Edit: it seems like my explanation turned out to be too confusing. In simple terms, my topology would look something like this:
I would have a reverse proxy hosted in front of multiple instances of git servers (let’s take 5 for now). When a client performs an action, like pulling a repo/pushing to a repo, it would go through the reverse proxy and to one of the 5 instances. The changes would then be synced from that instance to the rest, achieving a highly available architecture.
Basically, I want a highly available git server. Is this possible?
I have been reading GitHub’s blog on Spokes, their distributed system for Git. It’s a great idea except I can’t find where I can pull and self-host it from.
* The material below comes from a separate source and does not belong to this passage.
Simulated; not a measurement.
{"formula": "YScWO6", "space_group": "P-31c", "property": "dielectric response", "method": {"name": "r²SCAN perturbation theory, at 0 K", "program": "dft", "known_error": "In our tests against measurements, in r²SCAN, electronic permittivities under 5, in transition metals' compounds, were typically 10% off (4 crystals), and static ones from 20 to 40 were 16% off (20, mostly measured at room temperature)."}, "notes": ["The indices and the reflectance, at normal incidence, hold well below the gap and above the vibrations, and the polarisability is by Clausius and Mossotti's relation. A single permittivity is a mean over directions, and the single index and the reflectance follow from the mean electronic permittivity. The principal indices are listed lowest first, and the birefringence is their spread.", "Tensors have x along a and y in the plane of a and b, and a Born tensor is that of the atom at its site's listed position, with a row for each direction of the field.", "The listed frequencies are harmonic, at Γ and transverse, with each degenerate set given once. Stability away from Γ wasn't calculated.", "The values leave out spin–orbit coupling.", "The remaining notes are on the crystal's structure and ground state.", "In a wide-gap oxide of Ti, V, Nb, Ta, Mo or W, the gap in r²SCAN is typically 0 to 15% below the measured edge of absorption, by our tests.", "With spin–orbit coupling a gap in r²SCAN is usually too narrow, so it needn't be nearer the real one than the gap without."], "caution": "Some of these results are doubtful; see the notes after them.", "structure": {"cell": {"a": 5.259, "c": 9.581}, "sites": [["Y", "2b", 0, 0, 0], ["Sc", "2c", "1/3", "2/3", 0.25], ["W", "2d", "2/3", "1/3", 0.25], ["O", "12i", 0.0248, 0.3685, 0.6385]], "relaxed_in": "r²SCAN", "starting_structure": "a calculated one from the Alexandria database"}, "values": {"static_permittivity": 28.2, "electronic_permittivity": 4.48, "ionic_permittivity": 23.7, "refractive_index": 2.12, "principal_refractive_indices": [1.991, 2.178, 2.178], "birefringence": 0.187, "reflectance_below_the_gap": 0.128, "electronic_polarisability_Å3_per_formula_unit": 14.7, "static_permittivity_tensor": [[31.7, 0, 0], [0, 31.7, 0], [0, 0, 21.3]], "electronic_permittivity_tensor": [[4.74, 0, 0], [0, 4.74, 0], [0, 0, 3.96]], "born_charges_e": [{"site": "Y", "mean": 4.59, "tensor": [[4.34, -0.6, 0], [0.6, 4.34, 0], [0, 0, 5.08]]}, {"site": "Sc", "mean": 3.72, "tensor": [[4.58, 0, 0], [0, 4.58, 0], [0, 0, 2.0]]}, {"site": "W", "mean": 7.45, "tensor": [[8.19, 0, 0], [0, 8.19, 0], [0, 0, 5.99]]}, {"site": "O", "mean": -2.63, "tensor": [[-2.69, -0.84, -0.08], [-0.69, -3.02, -1.23], [-0.05, -1.27, -2.18]]}], "infrared_active_frequencies_cm-1": [104, 128, 149, 174, 194, 277, 280, 345, 387, 438, 461, 523, 567, 592], "permittivity_that_each_adds": [1.33, 4.12, 2.94, 3.3, 0.5, 6.68, 0.2, 0.14, 2.1, 0.45, 0.63, 0.88, 0.45, 0.03], "other_optical_frequencies_cm-1": [91, 100, 148, 227, 236, 288, 314, 336, 347, 377, 413, 450, 472, 581, 584, 590, 618, 739, 808, 811], "highest_polar_longitudinal_frequency_cm-1": 756}, "ground_state": {"method": "r²SCAN", "program": "dft", "energy_above_hull_meV_per_atom": 33, "magnetic_order": "none"}, "notes_on_the_results": {"notes": ["The k-mesh may be coarse for the vibrations. It wasn't refined further, since a small error in their forces would change the static permittivity by under 4%.", "Of the 23.7 that the ions add to the mean permittivity, 6.68 comes from the vibration at 277 cm⁻¹ (kinetic energy 67% O and 18% W), 4.12 from that at 128 cm⁻¹ (89% Y) and 3.30 from that at 174 cm⁻¹ (77% Y, 12% W and 10% O). The lowest vibration that adds 0.1 or more is at 104 cm⁻¹ (63% Sc and 30% W), and adds 1.33. The polar vibrations' mean frequency, weighted by what each adds and taken over inverse squares, is 179 cm⁻¹.", "The lowest optical vibration's kinetic energy is 76% W and 17% Sc, and the highest one's 100% O.", "The structure's symmetry forbids piezoelectricity."]}, "run_times": {"this_property": ["r²SCAN DFPT Γ-point phonons, permittivity and Born charges with their ground state (18 atoms, 48 k-points, further k-points of its own for the field's response): 40 s on 16 vCPUs (AMD EPYC)."]}}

Any ideas on how I can run a distributed cluster of Git servers? I’d like to run it in 3+ VMs + a VPS in the cloud so if something dies I still have a git server running somewhere to pull from.
Thanks
I think I messed up my explanation again.
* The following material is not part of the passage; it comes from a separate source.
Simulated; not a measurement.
{"formula": "NiPd12Bi3", "space_group": "P4/mmm", "property": "relaxed structure and formation energy", "method": {"name": "r²SCAN", "program": "dft", "known_error": "On magnetic metals in our tests, it missed measured formation enthalpies by 0.08 eV per atom and volumes by 2% on average. Its competing phases and elements may have used any of our builds. Put on one zero, their energies agreed within 0.13 meV per atom in nine of ten, but about one magnetic run in fifty ended in another state."}, "notes": ["A learned potential took the relaxation's first steps, and DFT finished it. No distortion of lower symmetry was looked for, except any that an order of spins or orbitals brings, so the crystal may be unstable against one.", "The values with spin–orbit coupling rest on a further run, with no atom moved and the spins started along c. All the others leave it out. In our tests on four compounds of Pb, formation energies lay 0.12 eV per atom below measured enthalpies on average without the coupling, and 0.03 below with it.", "The hull is built from a list of measured and predicted phases of these elements, in the same method. Most of those were relaxed by a learned potential and then loosely by DFT, which in a few left the potential's cell as it was.", "In our tests the cohesive energies of 22 transition metals missed by 0.4 eV per atom on average, and a compound carries its elements' errors in proportion.", "Without spin–orbit coupling, which lowers free atoms of Tl, Pb, Bi and Po, the cohesive energy is too high.", "The states at the Fermi level are averaged over about 0.1 eV.", "A label such as Pd1 counts that element's sites, in the structure's order.", "Our list of phases has no other structure of this formula, so none was compared.", "r²SCAN can give a metal moments that are too large, or that the real one lacks, and can choose the wrong order."], "structure": {"cell": {"a": 4.048, "c": 16.088}, "sites": [["Ni", "1a", 0, 0, 0], ["Pd", "1c", 0.5, 0.5, 0], ["Pd", "1d", 0.5, 0.5, 0.5], ["Pd", "2h", 0.5, 0.5, 0.2483], ["Pd", "4i", 0, 0.5, 0.1128], ["Pd", "4i", 0, 0.5, 0.3721], ["Bi", "1b", 0, 0, 0.5], ["Bi", "2g", 0, 0, 0.233]], "relaxed_in": "r²SCAN", "before_relaxation": {"source": "a calculated one from the Alexandria database", "space_group": "P4/mmm", "cell": {"a": 4.09, "c": 16.221}, "sites": [["Ni", "1a", 0, 0, 0], ["Pd", "1c", 0.5, 0.5, 0], ["Pd", "1d", 0.5, 0.5, 0.5], ["Pd", "2h", 0.5, 0.5, 0.2472], ["Pd", "4i", 0, 0.5, 0.1117], ["Pd", "4i", 0, 0.5, 0.3716], ["Bi", "1b", 0, 0, 0.5], ["Bi", "2g", 0, 0, 0.2333]]}}, "values": {"formation_energy_eV_per_atom": -0.17, "energy_above_hull_meV_per_atom": 30, "cohesive_energy_eV_per_atom": 3.96, "band_gap_eV": 0.0, "states_at_fermi_level_per_eV_per_atom": 0.44, "unenhanced_sommerfeld_coefficient_mJ_per_K2_per_mol_of_atoms": 1.04, "density_g_per_cm3": 12.36, "volume_Å3_per_atom": 16.47, "magnetic_order": "antiferromagnetic", "kind_of_order_is_decided_in_this_method": true, "net_moment_μB_per_formula_unit": 0.0, "formation_energy_with_spin_orbit_eV_per_atom": -0.125, "band_gap_with_spin_orbit_eV": 0.0, "states_at_fermi_level_with_spin_orbit_per_eV_per_atom": 0.47, "dimensions_of_bonding": 3, "is_polar": false, "nearest_neighbours_Å": {"Ni–Pd": 2.72, "Pd–Pd": 2.72, "Pd–Bi": 2.8}, "neighbours": {"Ni": "12 Pd (8 at 2.72 and 4 at 2.86 Å) [cuboctahedron]", "Pd1": "8 Pd at 2.72 Å and 4 Ni at 2.86 Å [cuboctahedron]", "Pd2 and Pd3": "4 Bi at 2.86 to 2.87 Å and 8 Pd at 2.84 to 2.97 Å [cuboctahedron]", "Pd4": "2 Ni at 2.72 Å, 8 Pd (2 at 2.72, 4 at 2.86 and 2 at 2.97 Å) and 2 Bi at 2.80 Å [cuboctahedron]", "Pd5": "8 Pd (2 at 2.84, 4 at 2.86 and 2 at 2.89 Å) and 4 Bi (2 at 2.89 and 2 at 3.02 Å) [cuboctahedron]", "Bi1 and Bi2": "12 Pd at 2.80 to 3.02 Å [cuboctahedron]"}, "shortest_distances_of_other_pairs_Å": {"Ni–Bi": 3.75}, "lowest_mixture_of_other_formulas": [{"formula": "Pd5Bi", "space_group": "C2/m", "share_of_atoms": 0.562, "formation_energy_eV_per_atom": -0.195, "structure_is_from": "Alexandria"}, {"formula": "Pd3Bi", "space_group": "Pmma", "share_of_atoms": 0.375, "formation_energy_eV_per_atom": -0.239, "structure_is_from": "the Materials Project"}, {"formula": "Ni", "share_of_atoms": 0.062}], "energy_above_that_mixture_meV_per_atom": 30}, "notes_on_the_results": {"notes": ["The formation energy is relative to ferromagnetic fcc Ni, fcc Pd (ferromagnetic in r²SCAN, unlike the real metal; the moments lower that metal by about 10 meV per Pd atom) and rhombohedral Bi."]}, "run_times": {"relaxation_and_ground_state": ["The learned potential PET-OMat, first guess at the structure, which DFT may not use (16 atoms): 6 s on 4 vCPUs (AMD EPYC).", "r²SCAN single point, 3 runs (16 atoms): from 14 s (32 k-points, spin-polarised) to 1.8 min (144 k-points, spin-polarised, light settings) on 4 vCPUs, summing to 2.6 min.", "r²SCAN single point, 7 runs (spin-polarised): from 41 s (32 atoms, 72 k-points, light settings) to 6.3 min (32 atoms, 432 k-points) on 16 vCPUs (Intel Xeon), summing to 13 min.", "r²SCAN relaxation (16 atoms, 243 k-points, spin-polarised, 6 steps): 48 s on 16 vCPUs (Intel Xeon).", "r²SCAN single point with band energies (32 atoms, 432 k-points, bands at 114 k-points, spin-polarised): 5.8 min on 16 vCPUs (Intel Xeon).", "r²SCAN single point with density of states (32 atoms, 42 k-points, 336-point k-mesh for the density of states, spin-polarised): 88 s on 16 vCPUs (Intel Xeon).", "r²SCAN+SOC single point with density of states (32 atoms, 42 k-points, 336-point k-mesh for the density of states): 9.7 min on 16 vCPUs (Intel Xeon).", "Together these used 8.5 vCPU-hours."]}}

The load-balancer in front of my git servers doesn’t really matter. I can use whatever, really. What matters is: how do I make sure that when the client writes to a repo in one of the 5 servers, the changes are synced in real-time to the other 4 as well? Running rsync every 0.5 second doesn’t seem to be a viable solution
Why do you want 5 git servers instead of, say, 2? Are you after something more than high availability? Are you trying to run something like GitHub where some repos might have stupendous concurrent read traffic? What about update traffic?
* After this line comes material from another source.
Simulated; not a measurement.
{"formula": "Ba2Ca2BiSbO", "space_group": "I4mm", "property": "refractive index and optical absorption", "method": {"name": "r²SCAN+rVV10 by independent particles, moved to HSE06's gap, without excitons, local fields, phonons or spin–orbit coupling", "program": "dft", "known_error": "In our test on PbTe, whose gap spin–orbit coupling nearly closes, this method falsely made it a solar cell of 28% efficiency."}, "notes": ["If p, d or f levels of Bi and Sb form a band edge, spin–orbit coupling mixes them, which can shrink the spread between polarisations.", "The onsets share the error of HSE06's gap. In our tests on 56 compounds of Tl, Pb or Bi, HSE06 without spin–orbit coupling missed the measured gap by 0.5 eV on average, and was usually too wide.", "Coordinates of k are in the reciprocal axes of the conventional cell.", "The remaining notes are on the crystal's structure and ground state.", "The ground state's two gaps alone don't show whether spin–orbit coupling has inverted the bands.", "Without spin–orbit coupling, the gap in r²SCAN+rVV10 of a compound of Pb, Bi or Po can be far wider than the real one, as it is in PbTe and Bi₂Te₃.", "With spin–orbit coupling a gap in r²SCAN+rVV10 is usually too narrow, unless the bands are inverted, so it needn't be nearer the real one than the gap without."], "caution": "Some of these results are doubtful; see the notes after them.", "values": {"refractive_index_at_long_wavelengths": 2.91, "electronic_permittivity": 8.44, "refractive_index_at_589_nm": 3.21, "refractive_index_at_589_nm_by_polarisation": {"across c": 3.17, "along c": 3.29}, "birefringence_at_long_wavelengths": 0.236, "birefringence_at_589_nm": 0.117, "abbe_number": null, "onset_of_direct_absorption_at_1_per_μm_eV": 0.9, "onset_above_band_gap_eV": 0.02, "onset_of_direct_absorption_at_10_per_μm_eV": 2.45, "direct_absorption_at_589_nm_per_μm": 7.4, "efficiency_of_an_ideal_solar_cell_0.5_μm_thick_by_direct_absorption_percent": 28.0}, "structure": {"cell": {"a": 4.908, "c": 17.73}, "sites": [["Ba", "2a", 0, 0, 0], ["Ba", "2a", 0, 0, 0.3293], ["Ca", "4b", 0, 0.5, 0.1623], ["Bi", "2a", 0, 0, 0.7914], ["Sb", "2a", 0, 0, 0.5368], ["O", "2a", 0, 0, 0.1616]], "relaxed_in": "r²SCAN+rVV10", "starting_structure": "a calculated one from the Open Quantum Materials Database"}, "ground_state": {"method": "r²SCAN+rVV10", "program": "dft", "energy_above_hull_meV_per_atom": 1, "magnetic_order": "none"}, "notes_on_the_results": {"notes": ["Spin–orbit coupling takes much of HSE06's gap, so this spectrum, which lacks it, may be far from the real one.", "Every transition is moved up by 0.23 eV, which makes the least direct gap 0.89 eV, as in HSE06. That is also its band gap.", "The transition across r²SCAN+rVV10's least direct gap, at the zone-boundary point k = (0, 0, 1), is allowed: its Kane energy 2|p|²/m is 3.03 eV, as a mean over polarisations (4.6 across c and 0.00 along c). That is summed over the 2 transitions within about 0.03 eV of the lowest.", "Some polarisation reaches 1 per μm at 0.89 eV, and at 1.79 eV all of them do, a spread of 0.91 eV. By axis, it is first reached at 0.89 eV across c and 1.79 eV along c.", "Up to 8 eV, the mean ε₂, smoothed, has peaks of 10 at 3.0 eV and 9.7 at 5.0 eV.", "Light of 589 nm lies above the direct gap, so the index there is the real part of a complex one, which we haven't tested and which can change fast with the wavelength. The mean index rises by 0.6722 from 656 to 486 nm, for an Abbe number of 3.3, which doesn't count, since the crystal absorbs at or near those wavelengths.", "Sunlight (AM1.5G) offers 52.1 mA/cm² above the band gap of 0.89 eV, of which a film 500 nm thick on a mirror, with no reflection at its front, absorbs 50.8. With only the radiative loss of a perfect absorber with that gap, a film's efficiency would be 28.0%.", "Spin–orbit coupling, which is left out, narrows the least direct gap by 0.50 eV, and may move the onsets by as much. The absorption at 589 nm could then be much stronger. A solar cell's efficiency could be far from this one.", "Spin–orbit coupling may invert these bands, which would make this spectrum's edge false."]}, "run_times": {"this_property": ["HSE06 single point (7 atoms, 64 k-points): 13 s on 16 vCPUs (AMD EPYC).", "r²SCAN+rVV10 single point with independent-particle optics, 2 runs (7 atoms, 147 k-points): 33 s (1 k-point for the optics, 32 empty bands) and 2.2 min (58 empty bands) on 4 vCPUs (AMD EPYC).", "Together these used 14 vCPU-minutes."]}}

What happens if the servers sometimes get out of sync for 0.5 sec or whatever, as long as each is in a consistent state at all times?
Anyway my first idea isn’t rsync, but rather, use update hooks to replicate pushes to the other servers, so the updates will still look atomic to clients. Alternatively, use a replicated file system under Ceph or the like, so you can quickly migrate failed servers. That’s a standard cloud hosting setup.
What real world workload do you have, that appeared suddenly enough that your devs couldn’t stay in top of it, and you find yourself seeking advice from us relatively clueless dweebs on Lemmy? It’s not a problem most git users deal with. Git is pretty fast and most users are ok with a single server and a backup.
Thanks for the comment. There’s no special use-case: it’ll just be me and a couple of friends using it anyway. But I would like to make it highly available. It doesn’t need to be 5 - 2 or 3 would be fine too but I don’t think the number would change the concept.
Ideally I’d want all servers to be updated in real-time, but it’s not necessary. I simply want to run it like so because I want to experience what the big cloud providers run for their distributed git services.
Thanks for the idea about update hooks, I’ll read more about it.
Well the other choice was Reddit so I decided to post here (Reddit flags my IP and doesn’t let me create an account easily). I might ask on a couple of other forums too.
Thanks
I see, fair enough. Replication is never instantaneous, so do you have definite bounds on how much latency you’ll accept? Do you really want independent git servers online? Most HA systems have a primary and a failover, so users only see one server. If you want to use Ceph, in practice all servers would be in the same DC. Is that ok?
I think I’d look in one of the many git books out there to see what they say about replication schemes. This sounds like something that must have been done before.
Well it’s a tougher question to answer when it’s an active-active config rather than a master slave config because the former would need minimum latency possible as requests are bounced all over the place. For the latter, I’ll probably set up to pull every 5 minutes, so 5 minutes of latency (assuming someone doesn’t try to push right when the master node is going down).
I don’t think the likes of Github work on a master-slave configuration. They’re probably on the active-active side of things for performance. I’m surprised I couldn’t find anything on this from Codeberg though, you’d think they have already solved this problem and might have published something. Maybe I missed it.
I didn’t find anything in the official git book either, which one do you recommend?
Are you familiar with git hooks? See
https://git-scm.com/book/en/v2/Customizing-Git-Git-Hooks
Scroll to the part about server side hooks. The idea is to automatically propagate updates when you receive them. So git-level replication instead of rsync.